NEW YORK, Nov 17 (Reuters) - A Florida man pleaded not guilty on Friday to charges that he illegally operated a bitcoin exchange owned by an Israeli who U.S. prosecutors say orchestrated a series of massive hacking attacks on companies including JPMorgan Chase & Co.
Anthony Murgio, 31, pleaded not guilty in federal court in Manhattan to charges that he committed wire fraud and money laundering and operated an unlicensed money transmitting business.
U.S. District Judge Alison Nathan set a trial date for Oct. 31, 2016.
Murgio also said at Friday's hearing that he was switching counsel, though he did not say why. His new lawyer, Robert Soloway, replaces Gregory Kehoe.
Murgio's plea came a week after U.S. prosecutors unveiled related charges against three men accused of engaging in a cyber-criminal enterprise that hacked into a dozen companies' networks, stealing personal information of over 100 million people.
Those companies included JPMorgan, which prosecutors said suffered the theft of records belonging to more than 83 million customers. The three men included two Israelis, Gery Shalon and Ziv Orenstein, and one American, Joshua Samuel Aaron.
Murgio, a resident of Tampa, Florida, was not accused of engaging in the hacking offenses or many of the related alleged crimes they helped facilitate, including a series of stock manipulation frauds.
But prosecutors said he operated an unlicensed bitcoin exchange called Coin.mx that exchanged millions of dollars of the virtual currency for customers and that was owned by Shalon, who authorities say orchestrated the hacking attacks.
Murgio also had ties to Aaron. Both men attended Florida State University, and in 2008 they formed a business together. On his website, Murgio calls Aaron "my friend" and said he "showed me the ropes to online marketing."
Shalon, 31, and Orenstein, 40, were arrested in Israel in July, and the United States is seeking their extradition.
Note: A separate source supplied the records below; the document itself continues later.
Si 10.634 6.363 8.345
O 7.785 8.186 8.29
Si 6.907 9.536 8.345
O 4.058 11.358 8.29
O 7.806 2.577 8.414
O 4.078 5.75 8.414
O 0.351 8.923 8.414
O 9.481 12.096 8.414
Si 9.107 1.72 8.848
Si 10.774 11.236 8.845
O 10.41 2.675 8.863
Si 5.38 4.892 8.851
O 6.68 5.849 8.863
Si 1.649 8.065 8.852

Aaron, 31, is wanted by the Federal Bureau of Investigation, which says as of June he was believed to be in Eastern Europe.
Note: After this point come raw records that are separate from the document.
Se 1.467 -5.07 13.931
Se 9.002 -5.136 13.936
Se 6.127 -2.465 13.934
Se 2.224 -1.158 13.927
Te 7.56 -0.097 13.944
Se 2.546 -8.852 13.963
Se 10.063 -1.635 13.982
In 3.896 -7.437 15.71
In 7.565 -3.789 15.686
Se 6.115 -5.238 17.276
Te 3.736 -3.782 17.359
Se 5.213 -8.859 17.488

Br in place of one Se atom (BrIn16Se31Te8, atomic moments summing to 0.6 μB), loosely relaxed in r2SCAN+rVV10:
56
Lattice="7.566 -7.566 6.9651 7.566 7.566 6.9651 -7.566 -7.566 6.9651" pbc="T T T"
Te 3.763 -3.784 3.484
Se 1.333 -2.336 3.497
Se 2.409 1.36 3.51
In -0.01 -3.789 5.223
In 3.823 -0.035 5.231
Te 0.046 -0.005 6.946
Te 7.263 -6.984 6.95
Se -2.345 -6.211 6.961
Se 4.795 -6.022 6.965
Se 1.4 -5.136 6.969
Se 6.34 -2.686 6.96
Se -1.436 -2.448 6.967
Se 2.495 -1.476 6.969
Se 5.139 1.402 6.962
Se 6.12 5.182 6.955
In -3.8 -7.572 8.696
In 3.663 -7.648 8.721
In 7.667 -4.106 8.708
In -0.012 -3.789 8.71
In 3.834 -0.038 8.699
In 7.555 3.857 8.682
Se -2.354 -8.93 10.418
Se 5.218 -8.876 10.418
Se 8.913 -2.449 10.38
Se 1.356 -2.348 10.426
Se 2.404 1.345 10.424
Se 9.876 1.328 10.415
Se 6.265 2.358 10.408
Te 3.824 3.776 10.43
Se 1.337 -10.048 10.549
Se 2.313 -6.246 10.468
Se 6.207 -5.262 10.548
Se -1.301 -5.203 10.495
Te -3.73 -3.772 10.462
Te 3.782 -3.802 10.455
Se 5.219 -1.374 10.473
In 0.084 -11.734 12.201
In 3.845 -7.497 12.174
In 7.594 -3.767 12.199
In 0.009 -3.709 12.213
In 11.212 -0.07 12.175
In 3.771 -0.022 12.197
Se 2.506 -8.855 13.941
Te 0.075 -7.598 13.929
Se 5.21 -6.101 13.918
Se 1.404 -5.133 13.938
Se 9.006 -5.131 13.941
Se 6.12 -2.457 13.929
Se 10.028 -1.579 13.933
Se 2.236 -1.182 13.93
Te 7.553 -0.055 13.92
Br 2.194 -12.207 13.954
In 3.865 -7.48 15.688
In 7.581 -3.762 15.671
Se 6.172 -5.257 17.296
Se 5.224 -8.861 17.457

Br in place of one Se atom (BrIn42Se83Te21, charge +1), relaxed in r2SCAN+rVV10:
147
Lattice="-15.132 0 6.9651 -7.566 -15.132 0 3.783 3.783 17.4127" pbc="T T T"
In -3.771 -7.537 1.748
In -7.717 -11.163 1.825
Se -12.808 -13.808 3.491
Se -8.879 -12.807 3.458
Te -11.381 -11.368 3.473
Se -6.225 -9.891 3.51
Se -9.935 -8.91 3.464
Se -5.227 -6.234 3.493
Se -8.907 -5.231 3.481
Te -3.798 -3.789 3.487
Se -6.24 -2.351 3.491
Se -2.361 -1.337 3.481
In -15.136 -11.368 5.228
In -7.555 -11.378 5.231
In -11.35 -7.576 5.228
In -3.785 -7.575 5.23
In -7.568 -3.803 5.232
In -11.36 -0.04 5.228
In -3.792 -0.008 5.229
Se -17.621 -13.712 6.967
Se -10.024 -13.697 6.96
Se -13.702 -12.694 6.969
Se -6.129 -12.697 6.975
Br -21.28 -12.488 6.969
Se -16.577 -10.025 6.963
Se -9.003 -10.031 6.952
Se -12.675 -9.033 6.964
Se -5.119 -9.019 6.967
Te -15.115 -7.609 6.962
Te -7.564 -7.582 6.961
Se -17.554 -6.111 6.966
Se -10.017 -6.139 6.964
Se -2.456 -6.133 6.97
Se -13.67 -5.146 6.964
Se -6.129 -5.13 6.971
Se -9.002 -2.464 6.969
Se -1.448 -2.457 6.969
Se -12.664 -1.521 6.966
Se -5.136 -1.443 6.968
Te -15.209 -0.244 6.969
Te -7.572 -0.016 6.968
Te -0.006 -0.013 6.962
In -15.133 -11.354 8.707
In -7.574 -11.355 8.708
In -11.346 -7.58 8.705
In -3.789 -7.575 8.709
In -15.078 -3.869 8.749
In -7.565 -3.797 8.712
In -11.364 -0.039 8.707
In -3.788 -0.005 8.704
Se -20.355 -13.809 10.435
Se -16.476 -12.794 10.445
Se -8.91 -12.8 10.442
Te -18.897 -11.368 10.431
Te -11.357 -11.36 10.448
Se -13.807 -9.913 10.447
Se -17.483 -8.902 10.443
Se -9.915 -8.913 10.446
Se -12.786 -6.247 10.445
Se -2.356 -1.344 10.443
Se -5.231 1.325 10.444
Se -6.24 -9.914 10.451
Se -5.221 -6.251 10.461
Se -16.476 -5.246 10.47
Se -8.905 -5.237 10.451
Te -11.342 -3.799 10.455
Te -3.788 -3.797 10.453
Se -13.81 -2.353 10.45
Se -6.236 -2.354 10.45
Se -9.916 -1.347 10.451
In -15.136 -11.352 12.189
In -7.576 -11.361 12.182
In -11.36 -7.591 12.187
In -3.77 -7.596 12.181
In -15.14 -3.79 12.201
In -7.577 -3.785 12.186
In -11.356 -0.009 12.186
In -3.796 -0.013 12.181
Se -13.707 -12.689 13.933
Se -16.581 -10.026 13.927
Se -9.022 -10.028 13.923
Se -12.693 -9.021 13.931
Te -15.144 -7.578 13.932
Te -7.6 -7.583 13.931
Se -10.015 -6.151 13.929
Se -2.442 -6.11 13.903
Se -13.702 -5.127 13.935
Se -6.155 -5.123 13.943
Se -9.021 -2.453 13.918
Se -1.439 -2.454 13.924
Se -12.691 -1.449 13.924
Se -5.126 -1.448 13.927
Te -7.58 -0.001 13.922
Te -0.015 -0.004 13.925
Se -10.025 1.436 13.925
Se -2.457 1.433 13.92
Se 1.424 2.445 13.932
Se -5.095 -9.027 13.951
In -3.926 -7.394 15.589
In -15.151 -11.358 15.672
In -7.611 -11.376 15.665
In -11.366 -7.582 15.672
In -15.141 -3.791 15.674
In -7.591 -3.765 15.671
In -11.358 -0.006 15.664
In -3.82 0.022 15.655
Te -18.925 -11.362 17.412
Te -11.388 -11.349 17.417
Se -6.213 -10.013 17.416
Se -13.817 -9.915 17.416
Se -17.474 -8.917 17.403
Se -9.924 -8.912 17.414
Se -12.797 -6.243 17.413
Se -5.306 -6.216 17.407
Se -16.47 -5.235 17.414
Se -8.909 -5.221 17.41
Se -1.349 -5.147 17.412
Te -11.364 -3.785 17.41
Te -3.789 -3.682 17.407
Se -13.808 -2.348 17.412
Se -6.268 -2.307 17.41
Se -9.927 -1.341 17.409
Se -2.378 -1.319 17.409
Se -12.799 1.327 17.406
Se -5.253 1.334 17.412
Se 2.387 1.294 17.416
Se -8.911 2.33 17.416
Se -1.362 2.313 17.412
In -11.36 -7.573 19.149
In -7.588 -3.771 19.147
In -11.362 0 19.144
In -15.153 -11.358 19.158
In -15.134 -3.795 19.151
In -3.816 0.023 19.163
In -0.049 3.753 19.161
Se -16.575 -10.027 20.915
Se -12.694 -9.015 20.896
Te -15.117 -7.587 20.911
Se -10.014 -6.147 20.897
Se -13.696 -5.124 20.899
Se -9.011 -2.459 20.908
Se -12.692 -1.46 20.875
Te -7.564 -0.009 20.896
Se -10.028 1.433 20.895
Se -6.135 2.437 20.887
In -15.114 -3.756 22.63
In -11.298 -0.083 22.597

Br in place of one Se atom (BrIn16Se31Te8, charge +1), relaxed in HSE06:
56
Lattice="7.566 -7.566 6.9651 7.566 7.566 6.9651 -7.566 -7.566 6.9651" pbc="T T T"
Te -3.751 -3.794 3.499
Se 1.39 -2.399 3.487
Se 2.399 1.343 3.453
In 0.033 -3.79 5.235
In 3.796 0.037 5.218
Se 5.183 -6.267 6.962
Se -2.442 -6.196 6.963
Se 1.408 -5.159 6.969
Se -1.37 -2.427 6.953
Se 6.098 -2.387 6.956
Se 2.47 -1.374 6.966
Te 0.043 -0.008 6.973
Se 5.15 1.448 6.958
Se 6.215 5.123 6.958
Te 7.52 7.348 6.965
In -3.77 -7.61 8.704
In 3.771 -7.582 8.715
In 0.013 -3.788 8.687
In 3.806 0.041 8.706
In 7.614 3.743 8.747
In 7.416 -3.565 8.801
Se 1.39 -9.937 10.42
Se 5.192 -8.924 10.447
Se -1.342 -5.184 10.433
Se 6.246 -5.181 10.434
Te -3.758 -3.802 10.431
Te 3.786 -3.79 10.437
Se 1.379 -2.393 10.427
Se 5.194 -1.353 10.426
Se 9.975 1.355 10.43
Se -2.371 -8.921 10.471
Se 2.409 -6.209 10.46
Se 8.955 -2.37 10.483
Se 2.406 1.349 10.468
Se 6.227 2.381 10.464
In -0.115 -11.158 12.114
In 0.059 -3.822 12.141
In 3.82 -7.562 12.194
In 7.605 -3.81 12.205
In 3.788 -0.038 12.189
In 11.324 -0.019 12.184
Br 1.388 -12.486 13.948
Se 2.431 -8.918 13.933
Te 0.032 -7.491 13.923
Se 5.175 -6.172 13.931
Se 9.003 -5.151 13.939
Se 1.42 -5.137 13.931
Se 6.194 -2.458 13.931
Se 2.471 -1.477 13.929
Se 9.987 -1.407 13.938
Te 7.561 -0.021 13.938
In 3.829 -7.568 15.671
In 7.596 -3.807 15.667
Se 5.187 -8.933 17.426
Se 6.256 -5.188 17.444
Te 3.797 -3.799 17.423

Br in place of one Se atom (BrIn16Se31Te8, atomic moments summing to 0.6 μB), relaxed in HSE06:
56
Lattice="7.566 -7.566 6.9651 7.566 7.566 6.9651 -7.566 -7.566 6.9651" pbc="T T T"
Te -3.742 -3.815 3.513
Se 1.368 -2.432 3.451
Se 2.405 1.34 3.464
In 0.03 -3.796 5.228
In 3.777 -0.011 5.221
Se -2.432 -6.2 6.962
Se 5.207 -6.218 6.962
Se 1.419 -5.147 6.97
Se -1.372 -2.438 6.959
Se 6.104 -2.423 6.958
Se 2.437 -1.416 6.972
Te 0.031 -0.018 6.956
Se 5.103 1.408 6.958
Se 5.911 4.858 6.959
In -3.777 -7.61 8.697
In 3.843 -7.58 8.696
In 0.014 -3.799 8.7
In 3.79 -0.006 8.708
In 7.486 3.789 8.69
In 7.488 -3.589 8.769
Se 1.396 -9.931 10.399
Se 2.418 -6.223 10.422
Se -1.348 -5.205 10.422
Se 6.265 -5.172 10.41
Te -3.745 -3.818 10.409
Se 5.184 -1.367 10.436
Te 11.344 3.762 10.447
Se -2.382 -8.934 10.467
Se 5.205 -8.929 10.467
Te 3.775 -3.799 10.455
Se 1.365 -2.43 10.463
Se 8.96 -2.365 10.497
Se 2.407 1.343 10.457
Se 9.984 1.341 10.463
Se 6.22 2.362 10.483
In -0.059 -11.168 12.133
In 3.829 -7.527 12.182
In -0.07 -3.774 12.202
In 7.604 -3.812 12.197
In 3.781 -0.041 12.198
In 11.4 -0.013 12.2
Br 1.636 -12.208 13.941
Se 2.433 -8.839 13.93
Te 0.015 -7.453 13.934
Se 5.186 -6.147 13.931
Se 8.998 -5.161 13.939
Se 1.389 -5.121 13.932
Se 6.213 -2.449 13.928
Se 2.457 -1.454 13.932
Se 10.007 -1.399 13.934
Te 0.021 -0.085 13.929
Te 7.604 -0.02 13.935
In 3.836 -7.536 15.679
In 7.595 -3.81 15.671
Se 5.205 -8.933 17.406
Se 6.268 -5.177 17.461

According to prosecutors, the three engaged in a series criminal schemes, including manipulating stocks, operating illegal online casinos, processing payments for criminals and owning the unlicensed bitcoin exchange.
Those schemes generated hundreds of millions dollars and were furthered by hacking companies including JPMorgan, E*Trade Financial Corp and News Corp's Dow Jones unit, in order to steal customer information, prosecutors said.